Derivative of projection with respect to a parameter: $D_{a}: X(a)[X(a)^TX(a)]^{-1}X(a)^Ty$

531 Views Asked by At

Suppose we have a matrix $X(a)\in\mathbb{R}^{N\times K}$ where $N>K$ and $\left[X^TX \right]^{-1}$ is non-singular. The parameter $a$ is a scalar $a\in{\mathbb{R}}$. A vector $y\in\mathbb{R}^N$ is not a function of $a$. What is:

$$ \frac{d}{da}X(a)\left[X(a)^TX(a)\right]^{-1}X(a)^Ty $$

Other info:

  • It would be most useful for me if the answer is expressed in terms of $X(a)'$, the element-wise derivative of $X$ (along with $X(a)$ and $y$)
  • Highly related to derivative of a projection matrix. Could be I'm just not experienced at mixing calculus and matrices, but I'm not seeing the solution here as directly applicable to my problem.
  • Not particularly interested in edge cases.

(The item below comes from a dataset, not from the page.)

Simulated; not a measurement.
{"material": "amorphous Ta₀.₇Ca₀.₃O₁.₄₉N₀.₃₇ on GaN", "family": "amorphous insulators on GaN and silicon carbide", "design": {"channel": "GaN", "host": "Ta", "guest": "Ca", "share": 0.3, "nitrogen": 0.2}, "what": "one periodic stack of amorphous Ta₀.₇Ca₀.₃O₁.₄₉N₀.₃₇ and GaN(0001), with two interfaces", "formula": "Ca11Ga120Ta26H18N136O61", "method": "Quenched from the melt with the learned potential PET-MAD, and partly relaxed in r²SCAN with the channel's inner planes held. The barriers use this stack's line-up, HSE06 edges for the channel, and dielectric-dependent PBE0 edges for the vibrating glass. The channel is two mirrored halves, whose backs are capped with hydrogen and face each other across a gap.", "check_against_measurements": {"summary": "Barriers for holes were compared with 18 photoemission values from three groups, mostly of simple oxides on GaN. A change of insulator within one group's values was 0.63 eV off, against 1.03 eV for predicting no change, but among the metal oxides alone it was hardly better than predicting no change. Barriers for electrons failed the same check (1.6 eV off, no better than no change), and oxynitrides, the interface's own dipole and the other properties are unchecked.", "properties": {"barrier for holes": {"bar": "missed, with an error in a change of 0.63 eV, where 0.5 was allowed and predicting no change gives 1.03", "least_change_taken_as_resolved": "0.65 eV"}}, "failed": {"barrier for electrons": "an error in a change of 1.63 eV, against a bar of 0.50 and 1.60 for predicting no change"}}, "known_limit": "Against 12 measured cases on GaN and SiC, ten of this method's conduction edges were within about 0.8 eV, as often high as low. MgO's was about 3 eV too low, and that of an oxide of Al and Ti 1.5 eV too high. So a change in the barrier for electrons between insulators was no better than predicting none.", "caveats": ["By our own rule, a cell is partly crystallised if its cations' strongest Bragg peak is over half a perfect crystal's. Glassy ones have 0.15 to 0.4 of it, and some lie between.", "The hybrid's gaps of these glasses can miss those of real films by about 2 eV either way. Silica's is 9.9 eV against a measured 8.9 (Afanas'ev and Stesmans, 2000), and MgO's barriers on GaN are 2.3 eV for holes and 0.1 for electrons, against a measured 1.2 and 2.8 (Supardan and colleagues, 2019)."], "against_photoemission": "This very pair wasn't compared. In the check's Ta₂O₅ on GaN, the insulator's conduction edge over the channel's valence edge is 0.78 eV above one group's measured value, and the barrier for holes is 0.44 eV above one group's measured value. Nitrogen moves the valence edge, and this design may miss by another amount.", "quench_ps": 13.8, "partly_crystallised": false, "strongest_bragg_peak_of_the_cations": 0.258, "barriers_ev": {"electrons": 1.019, "holes": 0.433}, "r2scan_gap_at_one_k_point_ev": 2.346, "largest_force_left_ev_angstrom": 0.211, "structure_from_learned_potential": {"lattice_angstrom": [[9.567, 5.524, 0.0], [-9.567, 5.524, 0.0], [0.0, 0.0, 46.547]], "sites_fractional": [["Ga", 0.9954, 0.5025, 0.6042], ["Ga", 0.162, 0.8346, 0.604], ["Ga", 0.9933, 0.0035, 0.604], ["Ga", 0.1573, 0.3319, 0.6043], ["Ga", 0.3271, 0.6642, 0.5998], ["Ga", 0.3323, 0.1685, 0.6016], ["Ga", 0.4972, 0.5018, 0.602], ["Ga", 0.665, 0.8356, 0.5999], ["Ga", 0.4964, 0.0002, 0.6033], ["Ga", 0.6663, 0.3394, 0.5999], ["Ga", 0.8309, 0.6697, 0.6026], ["Ga", 0.8262, 0.1734, 0.6031], ["N", 0.1612, 0.6679, 0.5893], ["N", 0.3288, 0.9999, 0.5896], ["N", 0.1635, 0.1676, 0.5905], ["N", 0.3268, 0.4956, 0.5892], ["N", 0.4952, 0.8327, 0.5877], ["N", 0.4962, 0.3347, 0.5879], ["N", 0.6643, 0.6662, 0.5883], ["N", 0.8302, 0.0071, 0.5886], ["N", 0.6589, 0.1677, 0.5885], ["N", 0.8345, 0.5063, 0.5883], ["N", 0.9974, 0.8388, 0.5895], ["N", 0.9961, 0.3381, 0.589], ["Ga", 0.165, 0.6666, 0.5471], ["Ga", 0.3328, 0.9995, 0.5473], ["Ga", 0.1659, 0.1668, 0.5476], ["Ga", 0.3322, 0.4985, 0.547], ["Ga", 0.4996, 0.8337, 0.5463], ["Ga", 0.4995, 0.3334, 0.5464], ["Ga", 0.6667, 0.6661, 0.5465], ["Ga", 0.8338, 0.0016, 0.5469], ["Ga", 0.6658, 0.1661, 0.5468], ["Ga", 0.8346, 0.5014, 0.5466], ["Ga", 1.0, 0.8345, 0.5475], ["Ga", 0.9997, 0.3343, 0.5473], ["N", 0.0, 0.5, 0.5332], ["N", 0.1667, 0.8333, 0.5332], ["N", 0.0, 0.0, 0.5332], ["N", 0.1667, 0.3333, 0.5332], ["N", 0.3333, 0.6667, 0.5332], ["N", 0.3333, 0.1667, 0.5332], ["N", 0.5, 0.5, 0.5332], ["N", 0.6667, 0.8333, 0.5332], ["N", 0.5, 0.0, 0.5332], ["N", 0.6667, 0.3333, 0.5332], ["N", 0.8333, 0.6667, 0.5332], ["N", 0.8333, 0.1667, 0.5332], ["Ga", 0.0, 0.5, 0.4912], ["Ga", 0.1667, 0.8333, 0.4912], ["Ga", 0.0, 0.0, 0.4912], ["Ga", 0.1667, 0.3333, 0.4912], ["Ga", 0.3333, 0.6667, 0.4912], ["Ga", 0.3333, 0.1667, 0.4912], ["Ga", 0.5, 0.5, 0.4912], ["Ga", 0.6667, 0.8333, 0.4912], ["Ga", 0.5, 0.0, 0.4912], ["Ga", 0.6667, 0.3333, 0.4912], ["Ga", 0.8333, 0.6667, 0.4912], ["Ga", 0.8333, 0.1667, 0.4912], ["N", 0.1667, 0.6667, 0.4774], ["N", 0.3333, 1.0, 0.4774], ["N", 0.1667, 0.1667, 0.4774], ["N", 0.3333, 0.5, 0.4774], ["N", 0.5, 0.8333, 0.4774], ["N", 0.5, 0.3333, 0.4774], ["N", 0.6667, 0.6667, 0.4774], ["N", 0.8333, 1.0, 0.4774], ["N", 0.6667, 0.1667, 0.4774], ["N", 0.8333, 0.5, 0.4774], ["N", 0.0, 0.8333, 0.4774], ["N", 1.0, 0.3333, 0.4774], ["Ga", 0.1667, 0.6667, 0.4354], ["Ga", 0.3333, 1.0, 0.4354], ["Ga", 0.1667, 0.1667, 0.4354], ["Ga", 0.3333, 0.5, 0.4354], ["Ga", 0.5, 0.8333, 0.4354], ["Ga", 0.5, 0.3333, 0.4354], ["Ga", 0.6667, 0.6667, 0.4354], ["Ga", 0.8333, 1.0, 0.4354], ["Ga", 0.6667, 0.1667, 0.4354], ["Ga", 0.8333, 0.5, 0.4354], ["Ga", 0.0, 0.8333, 0.4354], ["Ga", 1.0, 0.3333, 0.4354], ["N", 0.0, 0.5, 0.4216], ["N", 0.1667, 0.8333, 0.4216], ["N", 0.0, 0.0, 0.4216], ["N", 0.1667, 0.3333, 0.4216], ["N", 0.3333, 0.6667, 0.4216], ["N", 0.3333, 0.1667, 0.4216], ["N", 0.5, 0.5, 0.4216], ["N", 0.6667, 0.8333, 0.4216], ["N", 0.5, 0.0, 0.4216], ["N", 0.6667, 0.3333, 0.4216], ["N", 0.8333, 0.6667, 0.4216], ["N", 0.8333, 0.1667, 0.4216], ["Ga", 0.0, 0.5, 0.3796], ["Ga", 0.1667, 0.8333, 0.3796], ["Ga", 0.0, 0.0, 0.3796], ["Ga", 0.1667, 0.3333, 0.3796], ["Ga", 0.3333, 0.6667, 0.3796], ["Ga", 0.3333, 0.1667, 0.3796], ["Ga", 0.5, 0.5, 0.3796], ["Ga", 0.6667, 0.8333, 0.3796], ["Ga", 0.5, 0.0, 0.3796], ["Ga", 0.6667, 0.3333, 0.3796], ["Ga", 0.8333, 0.6667, 0.3796], ["Ga", 0.8333, 0.1667, 0.3796], ["N", 0.1667, 0.6667, 0.3658], ["N", 0.3333, 1.0, 0.3658], ["N", 0.1667, 0.1667, 0.3658], ["N", 0.3333, 0.5, 0.3658], ["N", 0.5, 0.8333, 0.3658], ["N", 0.5, 0.3333, 0.3658], ["N", 0.6667, 0.6667, 0.3658], ["N", 0.8333, 1.0, 0.3658], ["N", 0.6667, 0.1667, 0.3658], ["N", 0.8333, 0.5, 0.3658], ["N", 0.0, 0.8333, 0.3658], ["N", 1.0, 0.3333, 0.3658], ["H", 0.3333, 1.0, 0.3439], ["H", 0.1667, 0.1667, 0.3439], ["H", 0.3333, 0.5, 0.3439], ["H", 0.5, 0.8333, 0.3439], ["H", 0.6667, 0.6667, 0.3439], ["H", 0.6667, 0.1667, 0.3439], ["H", 0.8333, 0.5, 0.3439], ["H", 0.0, 0.8333, 0.3439], ["H", 1.0, 0.3333, 0.3439], ["Ga", 0.9962, 0.4973, 0.9986], ["Ga", 0.1656, 0.8289, 0.9992], ["Ga", 0.002, 0.9976, 0.0027], ["Ga", 0.1662, 0.3304, 0.0015], ["Ga", 0.3351, 0.6656, 0.9996], ["Ga",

You may assume everything is well-conditioned, the derivative exists, etc.
1

There are 1 best solutions below

2
On BEST ANSWER

Write $a$-derivatives with primes. As $a$ is a scalar, properties such as the product rule are convenient. First note how to differentiate a matrix inverse:$$MN=I\implies O=(MN)^\prime=MN^\prime+M^\prime N\implies N^\prime=-M^{-1}M^\prime N,$$i.e. $(M^{-1})^\prime=-M^{-1}M^\prime M^{-1}$. So$$(X^TX)^{-1\prime}=-(X^TX)^{-1}(X^TX)^\prime(X^TX)^{-1}=-(X^TX)^{-1}(X^{\prime T}X+X^TX^\prime)(X^TX)^{-1}.$$Hence$$\begin{align}(X(X^TX)^{-1}X^Ty)^\prime&=X^\prime(X^TX)^{-1}X^Ty\\&-X(X^TX)^{-1}(X^{\prime T}X+X^TX^\prime)(X^TX)^{-1}X^Ty\\&+X(X^TX)^{-1}X^{\prime T}y\\&+X(X^TX)^{-1}X^Ty^\prime.\end{align}$$Edit: as @Matterhorn notes, the problem as stated satisfies $y^\prime=0$, allowing us to delete the last term.